Sometimes I wonder if life would be easier if I wasn't a villain-lover, and instead fancied heroes like most people. But when it comes to Downton, such a course wouldn't make me safe from anxious moments either. Matthew died. Mr Bates is suspected of murder again, and may actually have done it this time (though I still don't think he did). Branson has taken up with a bolshie school teacher who gets up people's noses - honestly, where's his judgment gone since Sybil died? Let's face it: until the last episode has peacefully concluded, we will have reason enough to worry about most of the characters' chances of a happy ending.
So I might as well worry about Thomas. The reviews I've read of episode one tend to find that the Lady Anstruther plot-line - where Jimmy gets entangled with his old employer who, contrary to my predictions, was all too ready to forgive him for having quitted his post with her - was one of the best things about the episode.

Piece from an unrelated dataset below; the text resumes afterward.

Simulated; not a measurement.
{"film": "amorphous In–Ga–Mg oxide (In:Ga:Mg = 1:1:1)", "atoms_in_a_cell": {"In": 22, "Ga": 22, "Mg": 22, "O": 88}, "method": "Plane-wave PAW calculations in our DFT code, on periodic amorphous cells of 52 to 72 metal atoms, which a learned potential quenched and r²SCAN relaxed. The other methods are single points there, and the nuclei are at rest. DD-PBE0 has 1/ε∞ of exact exchange, and HISS is a double range-separated hybrid. DD-RSH-CAM has Thomas and Fermi's range here, counting any filled outer d shells, which isn't fitted to ε(q) as the published method's is. In the gaps that share is 0.3 and that range 1.25 Å⁻¹, while for ε∞ DD-PBE0's share is 1.11 over r²SCAN's ε∞ of the cell. The structures are from the one k-point (¼, ¼, ¼), and the levels and masses from a 2×2×2 mesh that includes Γ. Permittivities are by perturbation theory, with the field on a shifted 2×2×2 mesh in r²SCAN, and at that one k-point in DD-PBE0, which lowered a hybrid's ε∞ by 1% in a cell of InGaZnO₄. The middle of the smooth cutoff is at 540 eV, or 510 in the hybrids and 570 in TASK, and the ageing's trials were at 330.", "film's_making": "The film is modelled by 6 cubic and periodic cells of 154 atoms, with no surface and no hydrogen of their own. They're fully oxidised (In at +3, Ga at +3, Mg at +2), so no cation dopes them, and they have no carriers. A learned potential cooled each from a melt, at 30 K/ps from 1,900 to 700 K, at no pressure. Its cations began mixed at random, and cells so small can't show whether they would separate. r²SCAN relaxed the cells to zero pressure, though a cube keeps a shear stress, mostly of 1 to 2 GPa, and aged them: it put a vacancy (neutral, and +2) or a proton at each O, or a hydride beside each metal atom, relaxed, undid that and relaxed again, and kept forms that were over 0.04 eV lower with no O–O or metal–metal bond. A wider search can still find lower ones. A sputtered or ALD film isn't made so, and its structure may differ.", "definitions": "The gap is from the highest filled level to the lowest empty one. The former is a localised tail state, so it isn't a Tauc gap. An edge's zero is the electrostatic potential within 0.5 Å of the O nuclei, less the free atom's, as a mean. It depends on the PAW datasets, so only changes between films in one method mean anything. Those aren't band offsets, since the zero moves with O's neighbours, as a core level does. The mass is the mean of three at the conduction band's minimum, with no carriers. The ions' part is harmonic and at fixed strain, and one soft mode can raise it greatly, so a film's is its cells' median. A metal atom is bonded to each O within 2.65 Å for In, 2.4 Å for Ga and 2.65 Å for Mg. The number of atoms that a state is spread over is the inverse of the sum of their shares' squares. Bragg strength is the mean of the three largest |⟨exp(ik·r)⟩|², and crystal-like atoms are counted by Steinhardt's q₆, each for the more ordered of the cations and the anions. A cell that passed 0.35 or 25% was dropped.", "known_errors": "These tests are of the same methods in amorphous In–Ga–Zn oxides, and not in this film. In one cell of InGaZnO₄, Γ alone gave gaps within 0.05 eV (1.1%) of this mesh's in r²SCAN, TASK, HSE06, PBE0, DD-RSH-CAM and G₀W₀, and finer meshes raised r²SCAN's ε∞ by 0.4%. G₀W₀'s gap there, at Γ, was 21% wider from HSE06 than from r²SCAN. Before any ageing, eight cells of InGaZnO₄ that were three times as large had mean gaps at Γ 11 ± 4% narrower in r²SCAN and 7 ± 2% in HSE06 than eight of 168 atoms (with standard errors). So the gap isn't converged in size, probably since a larger cell holds a deeper tail state. In r²SCAN those cells were 1.3 ± 0.8% denser, and their mean bonds 0.1 to 0.2% longer. For ten cells drawn at random across the films, r²SCAN in VASP (at 600 eV, with its own PAW datasets) gave gaps at Γ 1.2 to 2.7% narrower than our DFT code's, and pressures of 0.8 to 1.1 GPa, which our DFT code's stiffnesses turn into 0.8 to 1.2% more volume. With harder datasets, at 750 eV and Γ alone, one of them had −0.6 GPa.", "lab_check": "No film with a cation other than In, Ga and Zn has been checked against measurements. A check of twelve such films, most of them with Sn, is pending. In amorphous In–Ga–Zn oxides, the same methods' densities were 2.3% off and the peaks of their bond lengths 0.9% (root mean squares). HSE06's gaps there were on average 21% too narrow, which missed our bar of 15%, r²SCAN's 56% and TASK's 25%, while HISS's were 8% too wide, DD-PBE0's 9% and DD-RSH-CAM's 34%. A measured gap is an extrapolated onset, which leaves out the tail states that set these.", "network_in_r²SCAN": {"percent_of_atoms_by_their_number_of_bonds": {"In": {"4": 4, "5": 52, "6": 43, "7": 1}, "Ga": {"4": 72, "5": 23, "6": 5}, "Mg": {"4": 21, "5": 61, "6": 18}, "O": {"3": 35, "4": 62, "5": 3}}, "bonds'_quartiles_Å": {"In–O": [2.103, 2.154, 2.224], "Ga–O": [1.839, 1.866, 1.91], "Mg–O": [1.998, 2.051, 2.128]}, "percent_of_linked_polyhedra_that_share": {"a corner": 75, "an edge": 24, "a face": 1}, "radius_of_a_cell's_widest_void_to_the_nuclei_Å": 2.5, "Bragg_strength": 0.19, "percent_of_crystal-like_atoms": 4, "mean_Bader_charges_e": {"In": 1.92, "Ga": 1.93, "Mg": 1.75, "O": -1.4}}, "edge_states_in_HSE06": {"highest_filled": {"atoms_that_it_is_spread_over": 5, "percent_on": {"In": 3, "Ga": 1, "Mg": 2, "O": 95}}, "lowest_empty": {"atoms_that_it_is_spread_over": 125, "percent_on": {"In": 25, "Ga": 12, "Mg": 9, "O": 54}}}, "warnings_on_these_values": ["permittivities: soft_polar_mode (in 5 of 6 cells)", "DD-PBE0's ε∞: coarse_field_mesh (in 6 of 6 cells)"], "values": {"gap, in eV": {"mean": {"r²SCAN": 1.91, "TASK": 2.98, "HSE06": 2.93, "HISS": 3.87, "DD-PBE0": 4.11, "DD-RSH-CAM": 4.8}, "standard_deviation_over_cells": {"r²SCAN": 0.12, "TASK": 0.14, "HSE06": 0.11, "HISS": 0.11, "DD-PBE0": 0.11, "DD-RSH-CAM": 0.1}}, "valence edge against a reference at the O atoms, in eV": {"mean": {"r²SCAN": -10.52, "TASK": -11.09, "HSE06": -11.26, "HISS": -12.31, "DD-PBE0": -12.03, "DD-RSH-CAM": -12.75}, "standard_deviation_over_cells": {"r²SCAN": 0.11, "TASK": 0.13, "HSE06": 0.1, "HISS": 0.09, "DD-PBE0": 0.09, "DD-RSH-CAM": 0.08}}, "conduction edge against a reference at the O atoms, in eV": {"mean": {"r²SCAN": -8.6, "TASK": -8.1, "HSE06": -8.33, "HISS": -8.45, "DD-PBE0": -7.92, "DD-RSH-CAM": -7.95}, "standard_deviation_over_cells": {"r²SCAN": 0.03, "TASK": 0.03, "HSE06": 0.03, "HISS": 0.04, "DD-PBE0": 0.03, "DD-RSH-CAM": 0.03}}, "electron's effective mass, in m₀": {"mean": {"r²SCAN": 0.287, "TASK": 0.357, "HSE06": 0.301}, "standard_deviation_over_cells": {"r²SCAN": 0.006, "TASK": 0.01, "HSE06": 0.006}}, "optical permittivity ε∞": {"mean": {"r²SCAN": 3.67, "DD-PBE0": 3.33}, "standard_deviation_over_cells": {"r²SCAN": 0.05, "DD-PBE0": 0.05}}, "ions' part of the static permittivity": {"median": {"r²SCAN": 8.7}, "standard_deviation_over_cells": {"r²SCAN": 0.6}}, "density, in g/cm³": {"mean": {"r²SCAN": 5.2}, "standard_deviation_over_cells": {"r²SCAN": 0.08}}, "mean In–O bond, in Å": {"mean": {"r²SCAN": 2.179}, "standard_deviation_over_cells": {"r²SCAN": 0.009}}, "mean Ga–O bond, in Å": {"mean": {"r²SCAN": 1.889}, "standard_deviation_over_cells": {"r²SCAN": 0.014}}, "mean Mg–O bond, in Å": {"mean": {"r²SCAN": 2.083}, "standard_deviation_over_cells": {"r²SCAN": 0.012}}, "mean number of bonds of In": {"mean": {"r²SCAN": 5.41}, "standard_deviation_over_cells": {"r²SCAN": 0.1}}, "mean number of bonds of Ga": {"mean": {"r²SCAN": 4.33}, "standard_deviation_over_cells": {"r²SCAN": 0.12}}, "mean number of bonds of Mg": {"mean": {"r²SCAN": 4.97}, "standard_deviation_over_cells": {"r²SCAN": 0.16}}, "mean number of bonds of O": {"mean": {"r²SCAN": 3.68}, "standard_deviation_over_cells": {"r²SCAN": 0.06}}}, "ageing_in_r²SCAN": {"trials": 4188, "distinct_lower_forms_found,_summed_over_their_rounds": 34, "lower_forms_taken": 11, "each_cell's_fall_in_energy_eV": [0.53, 0.1, 1.89, 0.0, 0.71, 0.21], "like_trials_afterwards_at_random_sites": 144, "falls_of_over_0.04_eV_in_those": []}, "note_on_the_runs": "A run of the ageing, or of its test, holds up to about 50 relaxations, of which only the longest gives the steps and atoms below. A figure in a warning there is one run's.", "run_times": ["anneals by molecular dynamics, and relaxations with a learned potential, and not DFT, 3 runs (154 atoms): 44 to 346 s each on one shared H100.", "r²SCAN relaxation of the atoms and the volume, in our DFT code, 16 runs (154 atoms): 52 to 928 s each on 16 vCPUs (AMD EPYC, AMD EPYC 9755, Intel Xeon).", "rough r²SCAN relaxations that age the cell, in our DFT code, 1400 runs (153 to 155 atoms): 83 to 2,302 s each on 8 vCPUs (AMD EPYC, Intel Xeon).", "r²SCAN relaxations of the ageing's lower forms, in our DFT code, 10 runs (154 atoms): 29 to 203 s each on 16 vCPUs (AMD EPYC, Intel Xeon).", "permittivities by perturbation theory, in r²SCAN and then DD-PBE0, in our DFT code, 6 runs (154 atoms): 67 to 83 s each on one H100.", "single points in r²SCAN, TASK, HSE06, HISS, DD-PBE0, DD-RSH-CAM, with the search for lower states, in our DFT code, 6 runs (154 atoms): 141 to 177 s each on one H100.", "effective masses by perturbation theory, in r²SCAN, TASK and HSE06, in our DFT code, 6 runs (154 atoms): 20 to 32 s each on one H100.", "r²SCAN relaxations that test the cell's ageing, in our DFT code, 6 runs (153 to 155 atoms): 1,170 to 6,374 s each on 16 vCPUs (AMD EPYC, Intel Xeon)."]}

I agree, it was juicy, but I'm concerned about the consequences. Will Jimmy really leave now? Is his fragile friendship with Thomas at an end, just as they had reached mutual first-name status? How will this affect Thomas's mood and, importantly, will it make him more inclined to commit the ghastly mistake of squealing on Bates (when he finds out about his suspicious trip to London and the rest, which is surely only a matter of time)? Quite apart from not really wanting Bates to swing - though, innocent or guilty, the silly man brought it on himself - I can foresee the dire effect squealing would have on Thomas. All sympathy with him would be at an end from the other Downton characters; from Downton viewers inclined to give him the benefit of the doubt until now; in fact, from everyone except myself. Oh, to be back in the times of the series three finale, when supporting Thomas was considered fine and dandy for a while.

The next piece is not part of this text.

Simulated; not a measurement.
{"formula": "Ca3Al2Si3O12", "space_group": "Ia-3d", "property": "point defect", "of": {"defect": "Pr on Ca's site"}, "method": {"name": "r²SCAN supercell at one k-point, searched from several starting structures in PBEsol, corrected for its size, and set against HSE06's band edges, with the 4f electrons of Pr held in the core, as many as Pr³⁺ has", "program": "VASP 6.6.1, with our DFT code for the band edges and the permittivity, and pydefect 0.10.1 for the correction", "known_error": "This sort of defect wasn't checked systematically, but donors' levels deeper than 0.1 eV were 0.4 eV from measured ones on average, and anion vacancies' 0.6 eV; any level at which the 4f shell of Pr gains or loses an electron is missing, and so is any charge that needs one; formation energies were 0.5 eV off for Schottky and Frenkel pairs, nearly all in halides, and a like calculation of neutral oxygen vacancies was 0.8 eV off."}, "notes": ["Charges from +1 to −1 were calculated, in a supercell of 80 atoms whose images lie 10.3 Å apart. There, at one mean-value k-point, away from Γ, VASP relaxed ten defect structures with PBEsol, and then, with r²SCAN, the best at each charge that the defect held. A relaxation stops, often at its first step in the second functional, once it is predicted to gain under 4 meV more in the first or 8 meV in the second, and that gain is counted. One that runs out of steps may have up to 50 meV left. The size correction (after Kumagai and Oba) uses a static permittivity of 8.6.", "The competing phases have Pr only as trivalent, so a real phase with another valence could raise the defect's least cost.", "The 4f electrons of Pr are held in the core, so any band edge, level or trapping that they would bring is left out.", "The remaining notes are on the crystal's structure and ground state.", "The gap in r²SCAN is typically 20 to 30% too narrow, by our tests."], "caution": "Some of these results are doubtful; see the notes after them.", "structure": {"cell": {"a": 11.846}, "sites": [["Ca", "24c", 0.125, 0, 0.25], ["Al", "16a", 0, 0, 0], ["Si", "24d", 0.375, 0, 0.25], ["O", "96h", 0.0383, 0.0451, 0.6512]], "relaxed_in": "r²SCAN", "starting_structure": "a measured one from the Crystallography Open Database"}, "values": {"host_band_gap_eV": 7.07, "stable_charges": [1, 0, -1], "transition_levels": [{"charges": "+1/0", "above_valence_band_eV": 5.8, "below_conduction_band_eV": 1.26}, {"charges": "0/-1", "above_valence_band_eV": 6.98, "below_conduction_band_eV": 0.09}], "formation_energy_with_fermi_level_at_valence_band_top_eV": {"+1": -3.79, "0": 2.01, "-1": 8.99}, "formation_energy_with_fermi_level_in_mid_gap_eV": -0.26, "growth_for_these_energies": {"favours_the_defect": "most", "chemical_potentials_from_elements_at_0_K_eV": {"Pr": -2.88, "Ca": -2.9}, "in_equilibrium_with": ["elemental Si", "solid Al₂O₃ from the Materials Project", "solid Al₂SiO₅ from the Materials Project", "solid CaPr₄Si₃O₁₃ (structure by analogy)"]}, "unpaired_electrons_outside_4f_shells": {"+1": 0, "0": 1, "-1": 0}, "capture_of_a_carrier": {"charge_before": 0, "captures": "hole", "zero_phonon_line_eV": 5.8, "relaxation_energy_eV": 0.89, "mean_phonon_energy_meV": 75, "huang_rhys_factor": 11.8, "classical_barrier_to_nonradiative_capture_eV": 6.82, "emission_peak_if_radiative_eV": 4.92, "emission_width_at_300_K_eV": 0.64}}, "ground_state": {"method": "r²SCAN", "program": "our DFT code", "energy_above_hull_meV_per_atom": 0, "magnetic_order": "none"}, "notes_on_the_results": {"notes": ["Aligned by the mean electrostatic potential, HSE06's valence-band top lies 0.86 eV below r²SCAN's, and its conduction-band bottom 0.33 eV above r²SCAN's, whose gap is 5.87 eV with the supercell's settings. Unless it is said below, a deep level stays put while those edges move, so its depth changes by that edge's shift.", "At a charge of +1, it has 8 O at 2.37 to 2.49 Å, where Ca had 8 O at 2.32 to 2.49 Å. At a charge of 0, with one unpaired electron and 64% of the atoms' spin on one Pr, it has 8 O at 2.41 to 2.53 Å, where Ca had 8 O at 2.32 to 2.49 Å. At a charge of −1, it has 8 O at 2.44 to 2.56 Å, where Ca had 8 O at 2.32 to 2.49 Å.", "At a charge of 0 the defect can capture a hole from the valence-band top, which frees 5.80 eV. The atoms then move, by 1.4 amu^½ Å in mass-weighted distance, and give 0.89 eV to phonons, so the emission peaks at 4.92 eV. Of that relaxation, 0.44 eV is the correction for the cell's size, mostly for the ions' polarisation beyond it. The motion and its forces are only those within the cell. By the forces that set off that motion, the phonons' mean energy is 75 meV, and so the Huang–Rhys factor is 12. That makes the band 0.61 eV wide at half its height in the cold, and 0.64 eV at 300 K. The two states' parabolas cross 6.8 eV up, which is the classical barrier to capture without light. Any error in HSE06's gap passes into these energies. Stiff modes rule the phonons' mean energy, so the Huang–Rhys factor is a lower bound. This isn't the light of a transition within Pr's own d or f shells, which wasn't calculated. The hole is taken from its band's edge, though by this method it first traps itself in this crystal, by 0.77 eV, which would lower the zero-phonon line by as much. In our tests in GaN, this method's emission peaks were 0.15 to 0.9 eV too low.", "O₂ is taken as no richer than at 1000 K and 1 bar, and all else is at 0 K. With the Fermi level less than 3.79 eV above the valence-band top its energy is below zero, so it would form until it had pushed the Fermi level back.", "The level (0/−1) lies inside r²SCAN's own conduction band, and would leave the gap if it moved with that edge to HSE06's. The level (0/−1) lies so near the conduction-band bottom that the charge −1 may not be stable. Only the nearest neighbours are listed, so longer bonds may be left out. HSE06 often makes so wide a gap too narrow, by a few tenths of an eV or, in the widest, by over 2 eV, so levels may lie further from one edge or both than is given, and one just inside the true gap may be missed. The edges' error also passes into the formation energies of charged states, and of those with a shallow or localised carrier."]}, "run_times": {"this_property": ["Our DFT code, r²SCAN single point (80 atoms, 3×3×3 k-mesh): 8 s on 16 vCPUs (AMD EPYC).", "Our DFT code, HSE06 single point (80 atoms, 2×2×2 k-mesh): 2.9 min on 16 vCPUs (AMD EPYC).", "Our DFT code, r²SCAN single point with band energies (80 atoms, 3×3×3 k-mesh, bands at 4 k-points): 12 s on 16 vCPUs (AMD EPYC).", "Our DFT code, r²SCAN DFPT Γ-point phonons, permittivity and Born charges with their ground state (80 atoms, 3×3×3 k-mesh, further k-points of its own for the field's response): 9.0 min on 16 vCPUs (Intel Xeon).", "pydefect, finite-size charge corrections, 12 runs: 2 to 3 s each on 4 vCPUs (AMD EPYC), summing to 27 s.", "Its runs, timed or not, include those on the perfect crystal, and any on an element, but not those behind its hull of competing phases."]}}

Oh well, enough manservant-bellyaching. Luckily, there are some points about Downton - however outlandish one's sympathies - about which most viewers can agree. One of these is that poor Lady Edith is being given far too grisly a time. By now, if comments on the series are anything to go by, Fellowes - who seems to prefer icy Lady Mary to her sister - is in something of a minority. He has admitted in interviews to "punishing" Edith for her passiveness, but she isn't really passive. For someone supposedly more conventionally minded than her sisters, she has time and again dared to leave her comfort zone. She learned to drive during wartime, then figured out how she could be most helpful in the Downton convalescent home. She decided to write articles for magazines. She stuck to the man she loved, although he was married (to a madwoman, allegedly), and had an all-too-brief affair with him. She had his baby, and arranged for it to be brought up close to her in defiance of her aunt's advice. How much more actively taking charge of her life will she have to do before Fellowes takes pity on her? Let's hope, when the happy endings are handed out at Downton's conclusion (the end of series six, maybe?), that hers is an especially blissful one.